■ **Work task**
The answer should be an exact repeat of the stretch of material below from the line containing "[010] 10 m₀" through the line containing "Li2AgCl3 [Immm, orthorhombic]".

____

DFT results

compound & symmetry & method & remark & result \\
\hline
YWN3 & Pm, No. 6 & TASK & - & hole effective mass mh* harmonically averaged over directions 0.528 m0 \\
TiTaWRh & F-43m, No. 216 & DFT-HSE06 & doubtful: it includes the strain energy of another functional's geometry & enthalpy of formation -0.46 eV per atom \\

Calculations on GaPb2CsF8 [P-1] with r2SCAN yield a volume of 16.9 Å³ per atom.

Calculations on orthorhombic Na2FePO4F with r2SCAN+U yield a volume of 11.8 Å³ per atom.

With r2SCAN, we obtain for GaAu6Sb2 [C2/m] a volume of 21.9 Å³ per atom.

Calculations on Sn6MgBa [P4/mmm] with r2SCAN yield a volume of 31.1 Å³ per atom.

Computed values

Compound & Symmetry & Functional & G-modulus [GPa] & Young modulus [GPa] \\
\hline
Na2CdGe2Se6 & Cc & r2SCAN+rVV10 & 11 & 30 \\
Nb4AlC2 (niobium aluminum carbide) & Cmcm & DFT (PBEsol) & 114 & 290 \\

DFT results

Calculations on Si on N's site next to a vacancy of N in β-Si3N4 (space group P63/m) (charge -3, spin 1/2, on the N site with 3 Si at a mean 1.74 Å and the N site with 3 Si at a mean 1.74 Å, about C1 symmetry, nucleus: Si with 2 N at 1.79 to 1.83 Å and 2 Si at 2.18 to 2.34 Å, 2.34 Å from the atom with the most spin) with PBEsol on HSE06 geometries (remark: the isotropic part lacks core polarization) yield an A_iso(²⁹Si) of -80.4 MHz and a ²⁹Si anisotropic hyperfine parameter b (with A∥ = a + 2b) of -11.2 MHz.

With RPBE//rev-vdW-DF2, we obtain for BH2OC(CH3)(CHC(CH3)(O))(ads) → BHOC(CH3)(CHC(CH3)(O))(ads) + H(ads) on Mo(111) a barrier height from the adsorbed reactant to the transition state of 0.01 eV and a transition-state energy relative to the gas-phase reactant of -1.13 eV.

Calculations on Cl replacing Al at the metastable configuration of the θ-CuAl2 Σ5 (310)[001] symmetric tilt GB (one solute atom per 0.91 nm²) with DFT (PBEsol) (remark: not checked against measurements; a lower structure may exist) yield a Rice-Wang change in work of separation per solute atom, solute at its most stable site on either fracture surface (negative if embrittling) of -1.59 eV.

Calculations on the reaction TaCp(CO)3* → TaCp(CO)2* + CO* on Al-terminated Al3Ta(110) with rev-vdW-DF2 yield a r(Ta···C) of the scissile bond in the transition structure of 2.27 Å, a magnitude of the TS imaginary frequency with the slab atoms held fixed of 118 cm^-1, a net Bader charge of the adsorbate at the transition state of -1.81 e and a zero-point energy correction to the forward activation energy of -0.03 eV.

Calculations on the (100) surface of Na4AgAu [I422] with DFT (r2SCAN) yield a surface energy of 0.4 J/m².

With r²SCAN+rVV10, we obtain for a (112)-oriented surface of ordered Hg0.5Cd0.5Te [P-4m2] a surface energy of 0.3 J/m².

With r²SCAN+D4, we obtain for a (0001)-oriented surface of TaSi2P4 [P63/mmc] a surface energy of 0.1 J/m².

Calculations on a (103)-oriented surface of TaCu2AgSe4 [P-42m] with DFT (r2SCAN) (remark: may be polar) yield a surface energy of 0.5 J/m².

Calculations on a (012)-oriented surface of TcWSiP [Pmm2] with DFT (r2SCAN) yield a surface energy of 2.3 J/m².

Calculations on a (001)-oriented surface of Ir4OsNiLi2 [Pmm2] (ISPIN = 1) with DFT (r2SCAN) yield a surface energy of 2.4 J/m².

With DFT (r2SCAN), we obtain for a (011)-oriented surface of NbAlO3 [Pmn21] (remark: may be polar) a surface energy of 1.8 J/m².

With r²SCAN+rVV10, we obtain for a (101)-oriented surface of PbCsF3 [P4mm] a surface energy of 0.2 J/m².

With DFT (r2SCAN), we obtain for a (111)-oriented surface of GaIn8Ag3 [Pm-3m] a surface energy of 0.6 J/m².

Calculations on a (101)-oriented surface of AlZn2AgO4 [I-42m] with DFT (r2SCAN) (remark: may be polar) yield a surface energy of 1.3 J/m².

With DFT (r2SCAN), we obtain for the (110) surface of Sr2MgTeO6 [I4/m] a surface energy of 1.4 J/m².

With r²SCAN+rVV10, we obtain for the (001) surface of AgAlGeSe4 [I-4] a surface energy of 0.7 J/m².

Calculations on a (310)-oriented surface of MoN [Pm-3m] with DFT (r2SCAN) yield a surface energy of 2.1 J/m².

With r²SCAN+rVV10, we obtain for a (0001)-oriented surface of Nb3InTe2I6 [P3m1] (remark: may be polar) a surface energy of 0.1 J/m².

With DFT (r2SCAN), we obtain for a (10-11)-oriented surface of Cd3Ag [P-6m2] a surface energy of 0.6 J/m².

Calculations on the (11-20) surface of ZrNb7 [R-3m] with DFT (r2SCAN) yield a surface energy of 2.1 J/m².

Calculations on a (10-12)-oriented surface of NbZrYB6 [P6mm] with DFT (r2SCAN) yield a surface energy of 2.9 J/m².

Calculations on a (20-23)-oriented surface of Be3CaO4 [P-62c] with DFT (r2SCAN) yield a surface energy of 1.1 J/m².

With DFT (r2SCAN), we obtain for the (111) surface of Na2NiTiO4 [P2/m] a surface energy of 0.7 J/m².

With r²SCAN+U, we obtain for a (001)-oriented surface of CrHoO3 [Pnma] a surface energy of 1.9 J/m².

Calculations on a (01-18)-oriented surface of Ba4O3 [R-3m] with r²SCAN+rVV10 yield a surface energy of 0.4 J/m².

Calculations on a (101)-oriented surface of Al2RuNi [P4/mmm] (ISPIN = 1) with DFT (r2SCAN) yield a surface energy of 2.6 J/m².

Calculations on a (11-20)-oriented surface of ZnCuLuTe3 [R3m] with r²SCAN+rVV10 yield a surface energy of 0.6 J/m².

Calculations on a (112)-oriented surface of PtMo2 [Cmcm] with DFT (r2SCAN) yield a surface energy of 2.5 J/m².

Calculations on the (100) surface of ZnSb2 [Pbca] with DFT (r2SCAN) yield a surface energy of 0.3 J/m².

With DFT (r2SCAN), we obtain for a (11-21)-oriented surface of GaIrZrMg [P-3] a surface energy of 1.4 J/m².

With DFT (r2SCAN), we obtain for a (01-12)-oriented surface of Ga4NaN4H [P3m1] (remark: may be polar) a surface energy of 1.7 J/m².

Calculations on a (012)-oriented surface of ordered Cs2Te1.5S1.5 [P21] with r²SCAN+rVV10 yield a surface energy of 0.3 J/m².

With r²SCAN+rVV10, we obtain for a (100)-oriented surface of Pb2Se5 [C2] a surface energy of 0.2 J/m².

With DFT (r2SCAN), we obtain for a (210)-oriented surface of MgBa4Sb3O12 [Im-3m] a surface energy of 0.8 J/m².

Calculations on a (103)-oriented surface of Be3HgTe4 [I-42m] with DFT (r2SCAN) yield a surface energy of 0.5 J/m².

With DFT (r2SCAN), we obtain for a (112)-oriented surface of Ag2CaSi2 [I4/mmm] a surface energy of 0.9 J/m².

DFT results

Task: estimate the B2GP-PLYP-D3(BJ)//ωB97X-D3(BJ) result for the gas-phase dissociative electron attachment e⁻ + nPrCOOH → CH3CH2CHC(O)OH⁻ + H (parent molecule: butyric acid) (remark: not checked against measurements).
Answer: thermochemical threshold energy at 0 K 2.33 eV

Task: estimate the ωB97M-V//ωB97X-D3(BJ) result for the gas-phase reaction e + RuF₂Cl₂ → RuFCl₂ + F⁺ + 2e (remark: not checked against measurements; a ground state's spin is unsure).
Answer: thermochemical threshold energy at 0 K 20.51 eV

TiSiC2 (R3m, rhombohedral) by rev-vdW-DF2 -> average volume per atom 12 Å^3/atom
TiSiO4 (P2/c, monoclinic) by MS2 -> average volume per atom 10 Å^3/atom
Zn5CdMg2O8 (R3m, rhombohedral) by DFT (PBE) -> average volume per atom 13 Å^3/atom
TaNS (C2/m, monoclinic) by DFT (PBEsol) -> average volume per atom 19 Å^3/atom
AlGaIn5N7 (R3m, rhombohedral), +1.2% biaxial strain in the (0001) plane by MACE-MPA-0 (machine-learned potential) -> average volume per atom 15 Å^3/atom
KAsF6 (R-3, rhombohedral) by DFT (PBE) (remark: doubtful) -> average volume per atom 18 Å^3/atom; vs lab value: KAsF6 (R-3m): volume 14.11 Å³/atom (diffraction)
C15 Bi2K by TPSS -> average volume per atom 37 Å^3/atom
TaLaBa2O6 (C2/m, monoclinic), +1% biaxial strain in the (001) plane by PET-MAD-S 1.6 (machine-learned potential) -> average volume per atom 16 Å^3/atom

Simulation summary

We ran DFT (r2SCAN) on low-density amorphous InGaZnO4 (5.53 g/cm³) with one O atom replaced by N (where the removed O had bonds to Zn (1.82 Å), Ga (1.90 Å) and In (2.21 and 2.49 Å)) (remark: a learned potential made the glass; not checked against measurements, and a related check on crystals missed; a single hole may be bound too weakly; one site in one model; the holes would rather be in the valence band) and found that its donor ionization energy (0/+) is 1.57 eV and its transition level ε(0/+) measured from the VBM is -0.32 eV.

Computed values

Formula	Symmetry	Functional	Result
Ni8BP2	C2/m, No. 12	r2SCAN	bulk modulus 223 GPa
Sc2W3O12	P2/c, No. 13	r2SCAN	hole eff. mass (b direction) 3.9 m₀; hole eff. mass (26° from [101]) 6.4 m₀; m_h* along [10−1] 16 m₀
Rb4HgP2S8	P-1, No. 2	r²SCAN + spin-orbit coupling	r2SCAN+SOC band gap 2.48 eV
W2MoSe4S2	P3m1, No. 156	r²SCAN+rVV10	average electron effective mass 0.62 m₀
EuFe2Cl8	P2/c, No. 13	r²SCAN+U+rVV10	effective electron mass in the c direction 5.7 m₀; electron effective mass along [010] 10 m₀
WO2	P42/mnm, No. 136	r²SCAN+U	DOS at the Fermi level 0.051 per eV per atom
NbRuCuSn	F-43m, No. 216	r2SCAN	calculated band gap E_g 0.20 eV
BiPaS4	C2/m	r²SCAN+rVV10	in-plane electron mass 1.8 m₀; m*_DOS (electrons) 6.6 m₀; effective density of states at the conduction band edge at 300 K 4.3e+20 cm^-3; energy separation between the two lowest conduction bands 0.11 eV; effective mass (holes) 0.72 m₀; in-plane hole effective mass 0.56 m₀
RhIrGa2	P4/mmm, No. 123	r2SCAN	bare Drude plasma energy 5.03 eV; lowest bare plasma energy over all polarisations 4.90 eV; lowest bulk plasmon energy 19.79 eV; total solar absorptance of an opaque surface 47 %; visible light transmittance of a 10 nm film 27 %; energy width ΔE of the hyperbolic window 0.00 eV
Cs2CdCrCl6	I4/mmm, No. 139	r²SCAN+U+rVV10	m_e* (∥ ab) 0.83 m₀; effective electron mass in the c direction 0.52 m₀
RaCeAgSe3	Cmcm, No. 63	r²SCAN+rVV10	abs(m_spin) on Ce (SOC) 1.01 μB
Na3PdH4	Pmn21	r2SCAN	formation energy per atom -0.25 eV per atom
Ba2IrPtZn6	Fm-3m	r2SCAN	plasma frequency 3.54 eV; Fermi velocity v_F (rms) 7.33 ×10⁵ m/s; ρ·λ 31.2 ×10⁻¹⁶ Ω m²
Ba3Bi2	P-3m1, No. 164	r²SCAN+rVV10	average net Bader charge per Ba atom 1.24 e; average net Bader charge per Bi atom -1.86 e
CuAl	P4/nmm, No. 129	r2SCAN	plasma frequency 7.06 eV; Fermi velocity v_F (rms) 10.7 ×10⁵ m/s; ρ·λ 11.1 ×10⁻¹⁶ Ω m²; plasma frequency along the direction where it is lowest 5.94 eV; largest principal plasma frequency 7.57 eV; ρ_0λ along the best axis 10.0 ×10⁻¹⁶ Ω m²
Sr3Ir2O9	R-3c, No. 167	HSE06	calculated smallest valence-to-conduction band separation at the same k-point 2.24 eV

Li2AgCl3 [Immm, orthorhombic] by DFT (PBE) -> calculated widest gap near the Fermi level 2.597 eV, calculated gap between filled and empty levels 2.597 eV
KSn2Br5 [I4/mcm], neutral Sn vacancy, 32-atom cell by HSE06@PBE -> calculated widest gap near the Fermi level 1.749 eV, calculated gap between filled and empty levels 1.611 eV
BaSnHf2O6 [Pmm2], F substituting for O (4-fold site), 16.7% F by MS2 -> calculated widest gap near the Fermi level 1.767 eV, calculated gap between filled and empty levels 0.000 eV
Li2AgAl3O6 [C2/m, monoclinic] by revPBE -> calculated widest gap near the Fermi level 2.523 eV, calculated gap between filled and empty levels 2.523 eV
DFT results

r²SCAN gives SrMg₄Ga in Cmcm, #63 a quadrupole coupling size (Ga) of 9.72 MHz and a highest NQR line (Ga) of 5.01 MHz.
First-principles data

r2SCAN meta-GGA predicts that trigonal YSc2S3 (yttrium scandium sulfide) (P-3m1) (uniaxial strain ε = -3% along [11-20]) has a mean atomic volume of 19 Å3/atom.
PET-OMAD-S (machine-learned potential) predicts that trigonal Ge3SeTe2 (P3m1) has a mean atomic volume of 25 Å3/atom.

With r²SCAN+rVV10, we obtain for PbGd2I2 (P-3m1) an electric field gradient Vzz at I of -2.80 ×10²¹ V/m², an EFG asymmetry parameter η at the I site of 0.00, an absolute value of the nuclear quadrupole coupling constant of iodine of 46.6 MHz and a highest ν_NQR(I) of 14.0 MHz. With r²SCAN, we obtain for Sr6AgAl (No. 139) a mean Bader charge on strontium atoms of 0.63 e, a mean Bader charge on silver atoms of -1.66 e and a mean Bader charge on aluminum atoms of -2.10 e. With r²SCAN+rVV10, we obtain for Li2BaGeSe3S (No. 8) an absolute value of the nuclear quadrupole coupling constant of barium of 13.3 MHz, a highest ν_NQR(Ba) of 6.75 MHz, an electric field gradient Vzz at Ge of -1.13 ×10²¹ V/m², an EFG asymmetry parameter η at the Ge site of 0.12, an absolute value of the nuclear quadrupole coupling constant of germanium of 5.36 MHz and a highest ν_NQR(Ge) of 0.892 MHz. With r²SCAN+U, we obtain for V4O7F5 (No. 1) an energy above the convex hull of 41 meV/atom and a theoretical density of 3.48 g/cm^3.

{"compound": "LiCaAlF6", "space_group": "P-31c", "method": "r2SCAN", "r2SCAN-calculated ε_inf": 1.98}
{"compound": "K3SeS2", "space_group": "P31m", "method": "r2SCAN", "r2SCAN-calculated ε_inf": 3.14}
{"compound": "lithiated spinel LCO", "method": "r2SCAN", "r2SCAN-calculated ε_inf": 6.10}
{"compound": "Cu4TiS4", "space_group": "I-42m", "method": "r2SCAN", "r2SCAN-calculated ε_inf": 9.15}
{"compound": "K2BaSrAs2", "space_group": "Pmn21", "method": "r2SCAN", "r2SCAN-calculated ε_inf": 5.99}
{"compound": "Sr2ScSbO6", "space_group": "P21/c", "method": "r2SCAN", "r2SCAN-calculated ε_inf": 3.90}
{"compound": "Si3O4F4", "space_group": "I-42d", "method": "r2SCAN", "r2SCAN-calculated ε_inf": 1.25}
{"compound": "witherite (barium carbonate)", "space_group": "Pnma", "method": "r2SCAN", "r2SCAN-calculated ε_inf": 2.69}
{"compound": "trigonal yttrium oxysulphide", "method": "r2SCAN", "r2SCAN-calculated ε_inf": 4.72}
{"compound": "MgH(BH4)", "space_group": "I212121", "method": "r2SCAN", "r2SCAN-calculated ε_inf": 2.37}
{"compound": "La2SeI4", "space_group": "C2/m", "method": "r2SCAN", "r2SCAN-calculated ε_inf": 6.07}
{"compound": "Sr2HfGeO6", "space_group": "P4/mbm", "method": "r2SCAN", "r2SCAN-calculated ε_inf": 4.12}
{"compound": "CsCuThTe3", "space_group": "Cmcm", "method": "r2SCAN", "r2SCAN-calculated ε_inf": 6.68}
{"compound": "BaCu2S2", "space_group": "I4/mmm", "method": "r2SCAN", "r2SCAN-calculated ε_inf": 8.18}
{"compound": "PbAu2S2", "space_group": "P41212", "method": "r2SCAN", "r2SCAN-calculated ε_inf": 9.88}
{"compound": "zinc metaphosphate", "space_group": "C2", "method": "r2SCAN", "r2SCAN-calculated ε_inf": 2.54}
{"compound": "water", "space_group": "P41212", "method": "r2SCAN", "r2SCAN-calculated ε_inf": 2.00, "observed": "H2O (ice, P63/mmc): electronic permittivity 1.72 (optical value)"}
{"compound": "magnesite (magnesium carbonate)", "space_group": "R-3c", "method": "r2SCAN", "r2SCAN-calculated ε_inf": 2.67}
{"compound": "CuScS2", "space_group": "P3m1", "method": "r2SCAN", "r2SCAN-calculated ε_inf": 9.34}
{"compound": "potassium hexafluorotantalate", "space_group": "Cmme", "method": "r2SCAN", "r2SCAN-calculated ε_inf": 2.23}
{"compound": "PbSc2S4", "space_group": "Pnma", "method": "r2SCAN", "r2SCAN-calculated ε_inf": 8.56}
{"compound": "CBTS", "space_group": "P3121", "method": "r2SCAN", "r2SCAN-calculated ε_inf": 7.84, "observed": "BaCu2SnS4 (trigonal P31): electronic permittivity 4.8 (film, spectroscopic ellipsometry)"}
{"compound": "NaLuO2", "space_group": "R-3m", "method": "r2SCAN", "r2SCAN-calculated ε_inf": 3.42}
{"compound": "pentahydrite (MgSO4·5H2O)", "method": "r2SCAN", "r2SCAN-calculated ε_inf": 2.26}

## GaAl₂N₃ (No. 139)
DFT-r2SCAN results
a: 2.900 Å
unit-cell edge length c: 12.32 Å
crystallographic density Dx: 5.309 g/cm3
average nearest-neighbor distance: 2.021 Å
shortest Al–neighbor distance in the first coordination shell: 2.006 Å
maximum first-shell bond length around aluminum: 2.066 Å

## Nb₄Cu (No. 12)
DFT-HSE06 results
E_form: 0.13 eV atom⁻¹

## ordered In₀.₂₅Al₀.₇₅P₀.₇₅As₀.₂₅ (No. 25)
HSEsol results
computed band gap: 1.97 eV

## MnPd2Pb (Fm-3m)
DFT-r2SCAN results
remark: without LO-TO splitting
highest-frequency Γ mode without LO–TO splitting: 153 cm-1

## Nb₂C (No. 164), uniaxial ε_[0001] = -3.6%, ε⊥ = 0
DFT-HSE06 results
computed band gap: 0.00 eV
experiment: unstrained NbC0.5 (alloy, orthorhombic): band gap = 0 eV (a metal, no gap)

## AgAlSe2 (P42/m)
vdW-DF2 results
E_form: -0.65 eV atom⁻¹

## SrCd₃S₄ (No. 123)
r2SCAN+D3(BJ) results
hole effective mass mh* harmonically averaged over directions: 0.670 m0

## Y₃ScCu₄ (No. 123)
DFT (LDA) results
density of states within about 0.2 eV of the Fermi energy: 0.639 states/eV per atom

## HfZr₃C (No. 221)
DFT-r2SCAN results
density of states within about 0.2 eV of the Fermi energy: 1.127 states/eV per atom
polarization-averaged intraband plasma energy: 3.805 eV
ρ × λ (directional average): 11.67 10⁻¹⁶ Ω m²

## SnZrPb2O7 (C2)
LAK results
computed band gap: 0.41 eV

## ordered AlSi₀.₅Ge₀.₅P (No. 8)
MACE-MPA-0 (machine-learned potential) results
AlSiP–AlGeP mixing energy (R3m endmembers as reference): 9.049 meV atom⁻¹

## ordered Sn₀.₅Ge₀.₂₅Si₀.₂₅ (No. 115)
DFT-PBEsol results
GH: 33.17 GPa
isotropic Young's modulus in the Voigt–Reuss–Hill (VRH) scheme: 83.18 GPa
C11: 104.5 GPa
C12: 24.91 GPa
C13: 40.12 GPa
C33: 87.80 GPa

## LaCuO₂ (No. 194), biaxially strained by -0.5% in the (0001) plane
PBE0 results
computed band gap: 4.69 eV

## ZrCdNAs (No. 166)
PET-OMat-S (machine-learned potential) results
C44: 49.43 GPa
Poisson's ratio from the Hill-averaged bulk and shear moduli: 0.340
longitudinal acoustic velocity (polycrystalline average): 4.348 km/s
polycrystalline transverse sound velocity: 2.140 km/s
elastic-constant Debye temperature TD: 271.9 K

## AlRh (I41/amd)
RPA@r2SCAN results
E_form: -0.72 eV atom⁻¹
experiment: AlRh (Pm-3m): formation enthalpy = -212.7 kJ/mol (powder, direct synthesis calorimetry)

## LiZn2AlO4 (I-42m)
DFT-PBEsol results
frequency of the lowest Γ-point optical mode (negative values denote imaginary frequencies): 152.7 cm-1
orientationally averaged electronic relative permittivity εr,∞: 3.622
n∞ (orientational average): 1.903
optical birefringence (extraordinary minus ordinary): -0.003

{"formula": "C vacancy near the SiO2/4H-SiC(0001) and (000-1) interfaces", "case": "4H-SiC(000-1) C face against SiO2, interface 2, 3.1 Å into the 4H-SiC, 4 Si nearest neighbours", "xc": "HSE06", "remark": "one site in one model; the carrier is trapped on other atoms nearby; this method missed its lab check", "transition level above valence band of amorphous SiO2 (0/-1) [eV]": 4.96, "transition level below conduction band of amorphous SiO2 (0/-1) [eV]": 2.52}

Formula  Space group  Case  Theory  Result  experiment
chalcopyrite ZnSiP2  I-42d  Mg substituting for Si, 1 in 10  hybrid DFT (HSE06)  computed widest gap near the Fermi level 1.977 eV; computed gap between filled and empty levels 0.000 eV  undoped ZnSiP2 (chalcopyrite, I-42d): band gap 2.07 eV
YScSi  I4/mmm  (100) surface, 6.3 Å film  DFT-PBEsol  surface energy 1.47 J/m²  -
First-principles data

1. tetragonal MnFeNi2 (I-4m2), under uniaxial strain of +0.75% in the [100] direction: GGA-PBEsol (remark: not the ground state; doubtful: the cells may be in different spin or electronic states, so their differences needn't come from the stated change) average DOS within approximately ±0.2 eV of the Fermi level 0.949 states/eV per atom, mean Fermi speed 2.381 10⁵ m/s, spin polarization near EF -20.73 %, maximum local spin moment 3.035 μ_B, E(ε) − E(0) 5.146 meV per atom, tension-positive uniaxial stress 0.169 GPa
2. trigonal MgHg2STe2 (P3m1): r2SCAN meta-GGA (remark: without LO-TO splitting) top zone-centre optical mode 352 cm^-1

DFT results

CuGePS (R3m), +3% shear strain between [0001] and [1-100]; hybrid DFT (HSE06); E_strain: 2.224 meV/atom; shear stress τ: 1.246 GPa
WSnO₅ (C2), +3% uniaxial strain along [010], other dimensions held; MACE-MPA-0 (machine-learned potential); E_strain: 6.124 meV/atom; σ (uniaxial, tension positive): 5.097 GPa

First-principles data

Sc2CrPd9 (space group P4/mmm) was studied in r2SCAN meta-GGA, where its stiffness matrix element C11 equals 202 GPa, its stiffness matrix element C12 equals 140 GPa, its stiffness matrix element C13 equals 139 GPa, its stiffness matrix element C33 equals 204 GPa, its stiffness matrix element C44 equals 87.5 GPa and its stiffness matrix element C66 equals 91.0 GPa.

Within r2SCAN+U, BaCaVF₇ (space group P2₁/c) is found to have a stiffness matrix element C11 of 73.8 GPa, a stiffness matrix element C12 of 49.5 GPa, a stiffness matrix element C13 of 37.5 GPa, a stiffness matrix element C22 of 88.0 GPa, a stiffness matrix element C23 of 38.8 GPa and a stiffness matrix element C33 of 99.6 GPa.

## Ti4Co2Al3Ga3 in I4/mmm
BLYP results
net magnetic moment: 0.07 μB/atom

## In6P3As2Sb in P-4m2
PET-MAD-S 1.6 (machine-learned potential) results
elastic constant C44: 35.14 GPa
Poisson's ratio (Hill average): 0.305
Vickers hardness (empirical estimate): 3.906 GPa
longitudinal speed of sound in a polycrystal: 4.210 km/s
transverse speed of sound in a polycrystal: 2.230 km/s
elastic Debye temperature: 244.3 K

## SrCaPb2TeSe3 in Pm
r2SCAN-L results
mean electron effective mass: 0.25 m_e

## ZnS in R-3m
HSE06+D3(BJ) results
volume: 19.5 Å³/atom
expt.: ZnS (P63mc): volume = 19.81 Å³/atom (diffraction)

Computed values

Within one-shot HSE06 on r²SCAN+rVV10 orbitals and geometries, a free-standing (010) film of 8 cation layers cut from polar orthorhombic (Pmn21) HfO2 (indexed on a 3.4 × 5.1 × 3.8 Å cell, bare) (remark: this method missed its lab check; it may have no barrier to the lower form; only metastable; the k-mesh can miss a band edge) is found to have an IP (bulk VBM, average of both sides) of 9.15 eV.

____

■ **Expected answer**
EuFe2Cl8	P2/c, No. 13	r²SCAN+U+rVV10	effective electron mass in the c direction 5.7 m₀; electron effective mass along [010] 10 m₀
WO2	P42/mnm, No. 136	r²SCAN+U	DOS at the Fermi level 0.051 per eV per atom
NbRuCuSn	F-43m, No. 216	r2SCAN	calculated band gap E_g 0.20 eV
BiPaS4	C2/m	r²SCAN+rVV10	in-plane electron mass 1.8 m₀; m*_DOS (electrons) 6.6 m₀; effective density of states at the conduction band edge at 300 K 4.3e+20 cm^-3; energy separation between the two lowest conduction bands 0.11 eV; effective mass (holes) 0.72 m₀; in-plane hole effective mass 0.56 m₀
RhIrGa2	P4/mmm, No. 123	r2SCAN	bare Drude plasma energy 5.03 eV; lowest bare plasma energy over all polarisations 4.90 eV; lowest bulk plasmon energy 19.79 eV; total solar absorptance of an opaque surface 47 %; visible light transmittance of a 10 nm film 27 %; energy width ΔE of the hyperbolic window 0.00 eV
Cs2CdCrCl6	I4/mmm, No. 139	r²SCAN+U+rVV10	m_e* (∥ ab) 0.83 m₀; effective electron mass in the c direction 0.52 m₀
RaCeAgSe3	Cmcm, No. 63	r²SCAN+rVV10	abs(m_spin) on Ce (SOC) 1.01 μB
Na3PdH4	Pmn21	r2SCAN	formation energy per atom -0.25 eV per atom
Ba2IrPtZn6	Fm-3m	r2SCAN	plasma frequency 3.54 eV; Fermi velocity v_F (rms) 7.33 ×10⁵ m/s; ρ·λ 31.2 ×10⁻¹⁶ Ω m²
Ba3Bi2	P-3m1, No. 164	r²SCAN+rVV10	average net Bader charge per Ba atom 1.24 e; average net Bader charge per Bi atom -1.86 e
CuAl	P4/nmm, No. 129	r2SCAN	plasma frequency 7.06 eV; Fermi velocity v_F (rms) 10.7 ×10⁵ m/s; ρ·λ 11.1 ×10⁻¹⁶ Ω m²; plasma frequency along the direction where it is lowest 5.94 eV; largest principal plasma frequency 7.57 eV; ρ_0λ along the best axis 10.0 ×10⁻¹⁶ Ω m²
Sr3Ir2O9	R-3c, No. 167	HSE06	calculated smallest valence-to-conduction band separation at the same k-point 2.24 eV

Li2AgCl3 [Immm, orthorhombic] by DFT (PBE) -> calculated widest gap near the Fermi level 2.597 eV, calculated gap between filled and empty levels 2.597 eV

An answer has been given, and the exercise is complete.